> **ASSIGNED TASK**
Give back exactly the lines of the data below, starting with the line that has "Se 0.066 0 10.677" and going on through the line that has "Te -7.516 0 21.297".

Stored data
_ _ _

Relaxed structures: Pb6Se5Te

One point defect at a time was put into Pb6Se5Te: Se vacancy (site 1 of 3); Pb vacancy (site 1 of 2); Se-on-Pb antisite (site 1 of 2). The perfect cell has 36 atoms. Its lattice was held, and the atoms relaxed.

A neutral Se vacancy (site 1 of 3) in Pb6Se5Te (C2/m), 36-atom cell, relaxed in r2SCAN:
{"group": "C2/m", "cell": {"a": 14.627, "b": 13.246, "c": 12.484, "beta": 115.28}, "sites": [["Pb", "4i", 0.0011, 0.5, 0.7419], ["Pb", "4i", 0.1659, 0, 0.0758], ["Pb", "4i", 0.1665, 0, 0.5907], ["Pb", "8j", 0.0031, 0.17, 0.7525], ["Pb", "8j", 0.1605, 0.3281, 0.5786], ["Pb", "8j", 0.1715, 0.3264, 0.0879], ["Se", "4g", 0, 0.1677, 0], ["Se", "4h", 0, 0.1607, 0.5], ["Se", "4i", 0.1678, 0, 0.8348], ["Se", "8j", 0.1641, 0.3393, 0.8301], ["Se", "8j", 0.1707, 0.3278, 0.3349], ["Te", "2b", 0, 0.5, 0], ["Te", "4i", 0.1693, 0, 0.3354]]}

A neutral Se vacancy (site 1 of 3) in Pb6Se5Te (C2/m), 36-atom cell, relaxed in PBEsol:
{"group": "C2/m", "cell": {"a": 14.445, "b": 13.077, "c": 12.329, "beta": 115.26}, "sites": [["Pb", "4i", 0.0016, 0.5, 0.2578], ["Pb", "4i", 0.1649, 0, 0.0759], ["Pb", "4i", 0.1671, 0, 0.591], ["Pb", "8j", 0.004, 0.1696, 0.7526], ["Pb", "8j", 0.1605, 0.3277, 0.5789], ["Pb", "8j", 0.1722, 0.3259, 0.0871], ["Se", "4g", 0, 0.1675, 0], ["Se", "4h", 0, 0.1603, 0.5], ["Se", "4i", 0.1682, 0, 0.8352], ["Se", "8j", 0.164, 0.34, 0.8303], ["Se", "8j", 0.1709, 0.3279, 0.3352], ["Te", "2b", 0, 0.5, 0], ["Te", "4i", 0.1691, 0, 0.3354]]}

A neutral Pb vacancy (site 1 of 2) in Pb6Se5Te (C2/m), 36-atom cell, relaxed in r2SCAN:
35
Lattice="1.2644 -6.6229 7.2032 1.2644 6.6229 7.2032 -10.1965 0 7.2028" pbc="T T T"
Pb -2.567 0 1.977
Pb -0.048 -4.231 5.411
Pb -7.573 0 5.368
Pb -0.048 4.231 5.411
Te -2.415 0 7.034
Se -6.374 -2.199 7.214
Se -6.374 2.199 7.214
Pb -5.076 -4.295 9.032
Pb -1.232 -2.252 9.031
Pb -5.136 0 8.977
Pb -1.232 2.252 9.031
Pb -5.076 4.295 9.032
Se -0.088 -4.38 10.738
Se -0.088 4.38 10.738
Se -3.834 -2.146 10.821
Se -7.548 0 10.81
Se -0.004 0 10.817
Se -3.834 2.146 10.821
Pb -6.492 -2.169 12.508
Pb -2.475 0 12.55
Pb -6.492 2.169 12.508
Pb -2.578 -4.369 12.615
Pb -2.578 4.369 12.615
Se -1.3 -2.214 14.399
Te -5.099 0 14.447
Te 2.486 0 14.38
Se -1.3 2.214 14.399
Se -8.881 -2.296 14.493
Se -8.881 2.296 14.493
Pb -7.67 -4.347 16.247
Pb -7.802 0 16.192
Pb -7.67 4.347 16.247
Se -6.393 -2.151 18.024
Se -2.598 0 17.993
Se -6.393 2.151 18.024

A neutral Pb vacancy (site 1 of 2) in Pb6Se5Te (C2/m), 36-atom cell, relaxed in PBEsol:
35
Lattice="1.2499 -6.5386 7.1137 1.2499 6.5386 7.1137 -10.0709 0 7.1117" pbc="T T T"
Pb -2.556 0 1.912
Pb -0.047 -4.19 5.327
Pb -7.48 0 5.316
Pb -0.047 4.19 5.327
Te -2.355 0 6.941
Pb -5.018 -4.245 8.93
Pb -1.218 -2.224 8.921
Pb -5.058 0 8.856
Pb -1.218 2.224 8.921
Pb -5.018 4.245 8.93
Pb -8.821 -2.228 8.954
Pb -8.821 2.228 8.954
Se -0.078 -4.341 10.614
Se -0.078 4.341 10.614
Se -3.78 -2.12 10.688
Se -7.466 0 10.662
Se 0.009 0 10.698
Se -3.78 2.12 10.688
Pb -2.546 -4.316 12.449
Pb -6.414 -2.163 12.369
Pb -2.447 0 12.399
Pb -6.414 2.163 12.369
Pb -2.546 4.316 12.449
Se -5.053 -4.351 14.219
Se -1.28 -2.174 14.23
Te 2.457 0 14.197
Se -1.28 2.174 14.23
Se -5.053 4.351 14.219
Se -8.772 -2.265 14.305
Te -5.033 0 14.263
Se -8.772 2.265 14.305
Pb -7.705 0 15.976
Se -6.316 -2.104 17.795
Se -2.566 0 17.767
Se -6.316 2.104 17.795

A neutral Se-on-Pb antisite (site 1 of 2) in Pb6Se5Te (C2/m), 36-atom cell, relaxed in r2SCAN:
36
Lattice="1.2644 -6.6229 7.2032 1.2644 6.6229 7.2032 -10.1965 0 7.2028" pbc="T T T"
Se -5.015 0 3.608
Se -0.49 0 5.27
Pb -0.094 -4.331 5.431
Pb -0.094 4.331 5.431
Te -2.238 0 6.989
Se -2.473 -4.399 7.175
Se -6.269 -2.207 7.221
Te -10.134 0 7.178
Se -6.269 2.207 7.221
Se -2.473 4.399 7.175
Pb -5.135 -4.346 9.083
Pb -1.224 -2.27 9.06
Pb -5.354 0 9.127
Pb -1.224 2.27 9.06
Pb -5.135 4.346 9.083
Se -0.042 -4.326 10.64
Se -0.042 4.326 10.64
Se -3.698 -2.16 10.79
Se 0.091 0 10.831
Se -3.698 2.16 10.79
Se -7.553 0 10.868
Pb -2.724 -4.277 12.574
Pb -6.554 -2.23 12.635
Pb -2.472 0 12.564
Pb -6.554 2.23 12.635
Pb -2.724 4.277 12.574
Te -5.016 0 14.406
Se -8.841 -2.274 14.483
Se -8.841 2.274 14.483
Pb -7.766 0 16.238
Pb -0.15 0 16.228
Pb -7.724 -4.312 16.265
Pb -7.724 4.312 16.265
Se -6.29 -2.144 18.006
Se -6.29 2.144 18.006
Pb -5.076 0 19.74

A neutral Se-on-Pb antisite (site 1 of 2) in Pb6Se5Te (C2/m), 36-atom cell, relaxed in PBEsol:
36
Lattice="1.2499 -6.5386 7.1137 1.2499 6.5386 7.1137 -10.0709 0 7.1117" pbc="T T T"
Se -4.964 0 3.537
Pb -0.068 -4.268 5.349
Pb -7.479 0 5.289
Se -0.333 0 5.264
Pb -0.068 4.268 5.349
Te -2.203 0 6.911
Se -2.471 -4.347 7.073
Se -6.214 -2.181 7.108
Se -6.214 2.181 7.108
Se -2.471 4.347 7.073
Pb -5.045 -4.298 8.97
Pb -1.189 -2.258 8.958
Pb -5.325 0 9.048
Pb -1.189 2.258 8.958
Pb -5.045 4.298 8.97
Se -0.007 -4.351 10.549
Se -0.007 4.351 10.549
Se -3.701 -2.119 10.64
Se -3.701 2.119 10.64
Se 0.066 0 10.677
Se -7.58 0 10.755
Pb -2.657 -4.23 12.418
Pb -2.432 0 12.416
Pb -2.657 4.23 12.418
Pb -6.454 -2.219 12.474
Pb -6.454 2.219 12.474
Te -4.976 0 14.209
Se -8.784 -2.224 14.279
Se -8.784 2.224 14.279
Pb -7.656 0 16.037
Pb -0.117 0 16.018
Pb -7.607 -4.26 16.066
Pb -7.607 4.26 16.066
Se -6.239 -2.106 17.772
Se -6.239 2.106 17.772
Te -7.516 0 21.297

_ _ _

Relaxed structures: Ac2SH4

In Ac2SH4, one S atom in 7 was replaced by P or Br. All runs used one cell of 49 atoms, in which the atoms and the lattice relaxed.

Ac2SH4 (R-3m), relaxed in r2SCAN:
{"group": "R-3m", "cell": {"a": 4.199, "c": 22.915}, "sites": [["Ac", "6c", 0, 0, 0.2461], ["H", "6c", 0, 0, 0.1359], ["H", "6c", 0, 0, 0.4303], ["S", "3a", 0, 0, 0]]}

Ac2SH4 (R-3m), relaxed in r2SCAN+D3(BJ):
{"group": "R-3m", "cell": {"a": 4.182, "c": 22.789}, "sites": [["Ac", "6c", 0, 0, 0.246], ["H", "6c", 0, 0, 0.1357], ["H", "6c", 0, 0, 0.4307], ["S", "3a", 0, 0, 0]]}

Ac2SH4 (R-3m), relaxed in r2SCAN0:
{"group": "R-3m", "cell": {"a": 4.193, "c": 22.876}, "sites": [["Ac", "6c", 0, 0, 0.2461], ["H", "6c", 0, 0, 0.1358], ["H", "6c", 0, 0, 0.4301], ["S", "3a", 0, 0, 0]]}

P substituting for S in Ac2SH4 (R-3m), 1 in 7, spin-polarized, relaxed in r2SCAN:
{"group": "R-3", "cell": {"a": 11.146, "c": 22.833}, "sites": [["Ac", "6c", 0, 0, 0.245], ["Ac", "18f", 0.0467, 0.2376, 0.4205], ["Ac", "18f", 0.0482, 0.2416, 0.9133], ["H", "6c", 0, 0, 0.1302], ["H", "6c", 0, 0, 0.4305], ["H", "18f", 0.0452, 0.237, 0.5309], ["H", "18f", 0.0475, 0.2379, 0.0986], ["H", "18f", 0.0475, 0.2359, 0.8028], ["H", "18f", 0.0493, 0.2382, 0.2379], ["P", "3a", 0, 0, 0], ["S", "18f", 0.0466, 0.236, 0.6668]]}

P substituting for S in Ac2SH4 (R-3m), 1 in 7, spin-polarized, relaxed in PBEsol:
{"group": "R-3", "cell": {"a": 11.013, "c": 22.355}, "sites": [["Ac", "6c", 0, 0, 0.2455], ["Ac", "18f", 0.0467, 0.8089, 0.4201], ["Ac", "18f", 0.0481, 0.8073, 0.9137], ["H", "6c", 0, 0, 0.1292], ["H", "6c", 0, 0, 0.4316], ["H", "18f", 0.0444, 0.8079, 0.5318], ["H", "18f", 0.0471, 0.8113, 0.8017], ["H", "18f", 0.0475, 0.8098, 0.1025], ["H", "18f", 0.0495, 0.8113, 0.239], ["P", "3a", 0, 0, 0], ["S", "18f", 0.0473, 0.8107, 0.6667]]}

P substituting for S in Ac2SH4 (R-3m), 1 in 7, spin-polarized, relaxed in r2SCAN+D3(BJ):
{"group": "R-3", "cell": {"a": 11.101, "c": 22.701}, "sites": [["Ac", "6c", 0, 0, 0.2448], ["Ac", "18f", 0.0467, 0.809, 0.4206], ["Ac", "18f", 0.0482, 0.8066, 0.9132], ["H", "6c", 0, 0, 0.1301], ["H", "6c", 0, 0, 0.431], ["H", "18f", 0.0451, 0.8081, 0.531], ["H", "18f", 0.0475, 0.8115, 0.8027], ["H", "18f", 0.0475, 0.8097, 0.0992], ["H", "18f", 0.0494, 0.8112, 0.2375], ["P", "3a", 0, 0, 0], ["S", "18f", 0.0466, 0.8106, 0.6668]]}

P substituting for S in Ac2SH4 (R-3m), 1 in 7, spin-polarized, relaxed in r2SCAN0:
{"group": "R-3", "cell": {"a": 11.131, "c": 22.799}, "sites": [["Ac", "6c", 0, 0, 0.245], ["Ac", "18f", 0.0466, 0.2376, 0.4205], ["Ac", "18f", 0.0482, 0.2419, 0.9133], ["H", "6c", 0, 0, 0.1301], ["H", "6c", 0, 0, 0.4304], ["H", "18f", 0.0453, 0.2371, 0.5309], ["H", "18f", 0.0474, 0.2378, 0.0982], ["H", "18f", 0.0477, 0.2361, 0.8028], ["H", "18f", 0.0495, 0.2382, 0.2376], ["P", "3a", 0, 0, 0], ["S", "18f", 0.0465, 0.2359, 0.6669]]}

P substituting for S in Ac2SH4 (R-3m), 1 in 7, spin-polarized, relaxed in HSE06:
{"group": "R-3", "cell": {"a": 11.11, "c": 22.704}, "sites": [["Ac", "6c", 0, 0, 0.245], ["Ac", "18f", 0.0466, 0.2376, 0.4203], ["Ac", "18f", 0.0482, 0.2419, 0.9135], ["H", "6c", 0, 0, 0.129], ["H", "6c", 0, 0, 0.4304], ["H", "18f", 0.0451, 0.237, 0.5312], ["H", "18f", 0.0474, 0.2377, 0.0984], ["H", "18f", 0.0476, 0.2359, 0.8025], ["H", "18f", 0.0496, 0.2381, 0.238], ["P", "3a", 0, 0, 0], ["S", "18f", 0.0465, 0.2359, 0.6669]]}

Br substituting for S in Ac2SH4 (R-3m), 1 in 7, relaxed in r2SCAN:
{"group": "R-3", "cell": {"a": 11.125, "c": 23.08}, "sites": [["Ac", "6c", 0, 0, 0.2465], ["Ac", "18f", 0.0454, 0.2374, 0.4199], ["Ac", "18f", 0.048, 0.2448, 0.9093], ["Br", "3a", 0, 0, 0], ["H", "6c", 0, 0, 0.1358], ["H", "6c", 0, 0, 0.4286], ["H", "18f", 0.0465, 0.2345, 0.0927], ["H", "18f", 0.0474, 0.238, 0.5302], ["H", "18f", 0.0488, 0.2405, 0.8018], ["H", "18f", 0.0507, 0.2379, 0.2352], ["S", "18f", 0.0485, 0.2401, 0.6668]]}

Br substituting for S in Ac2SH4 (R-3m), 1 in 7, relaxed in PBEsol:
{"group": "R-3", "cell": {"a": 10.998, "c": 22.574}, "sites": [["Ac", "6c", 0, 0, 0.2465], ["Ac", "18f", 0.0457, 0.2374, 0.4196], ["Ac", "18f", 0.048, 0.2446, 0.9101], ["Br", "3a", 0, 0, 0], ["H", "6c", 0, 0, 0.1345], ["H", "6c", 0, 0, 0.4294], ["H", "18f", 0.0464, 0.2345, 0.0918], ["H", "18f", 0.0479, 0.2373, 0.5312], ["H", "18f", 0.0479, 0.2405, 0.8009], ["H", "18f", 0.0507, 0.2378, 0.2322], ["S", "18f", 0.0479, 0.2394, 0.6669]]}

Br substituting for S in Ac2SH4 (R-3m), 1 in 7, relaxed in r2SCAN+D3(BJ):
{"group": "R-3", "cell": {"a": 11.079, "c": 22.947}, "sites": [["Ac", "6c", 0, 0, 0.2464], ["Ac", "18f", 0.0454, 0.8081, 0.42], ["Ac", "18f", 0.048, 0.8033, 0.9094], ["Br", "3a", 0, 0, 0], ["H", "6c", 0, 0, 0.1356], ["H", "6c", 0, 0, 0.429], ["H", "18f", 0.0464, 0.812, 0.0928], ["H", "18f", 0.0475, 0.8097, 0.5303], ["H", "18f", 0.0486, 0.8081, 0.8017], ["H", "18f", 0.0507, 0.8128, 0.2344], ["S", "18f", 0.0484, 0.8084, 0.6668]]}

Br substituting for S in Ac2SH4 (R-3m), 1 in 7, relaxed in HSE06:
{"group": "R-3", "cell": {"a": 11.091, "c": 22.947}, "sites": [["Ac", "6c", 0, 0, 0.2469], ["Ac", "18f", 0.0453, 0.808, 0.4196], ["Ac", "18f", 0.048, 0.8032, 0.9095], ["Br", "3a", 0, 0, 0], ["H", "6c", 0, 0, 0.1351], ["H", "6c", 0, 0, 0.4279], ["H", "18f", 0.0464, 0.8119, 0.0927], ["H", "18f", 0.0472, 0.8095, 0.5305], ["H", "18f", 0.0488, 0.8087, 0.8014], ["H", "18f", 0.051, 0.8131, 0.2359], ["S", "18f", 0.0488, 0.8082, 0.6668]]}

_ _ _

> **RESULT**
Se 0.066 0 10.677
Se -7.58 0 10.755
Pb -2.657 -4.23 12.418
Pb -2.432 0 12.416
Pb -2.657 4.23 12.418
Pb -6.454 -2.219 12.474
Pb -6.454 2.219 12.474
Te -4.976 0 14.209
Se -8.784 -2.224 14.279
Se -8.784 2.224 14.279
Pb -7.656 0 16.037
Pb -0.117 0 16.018
Pb -7.607 -4.26 16.066
Pb -7.607 4.26 16.066
Se -6.239 -2.106 17.772
Se -6.239 2.106 17.772
Te -7.516 0 21.297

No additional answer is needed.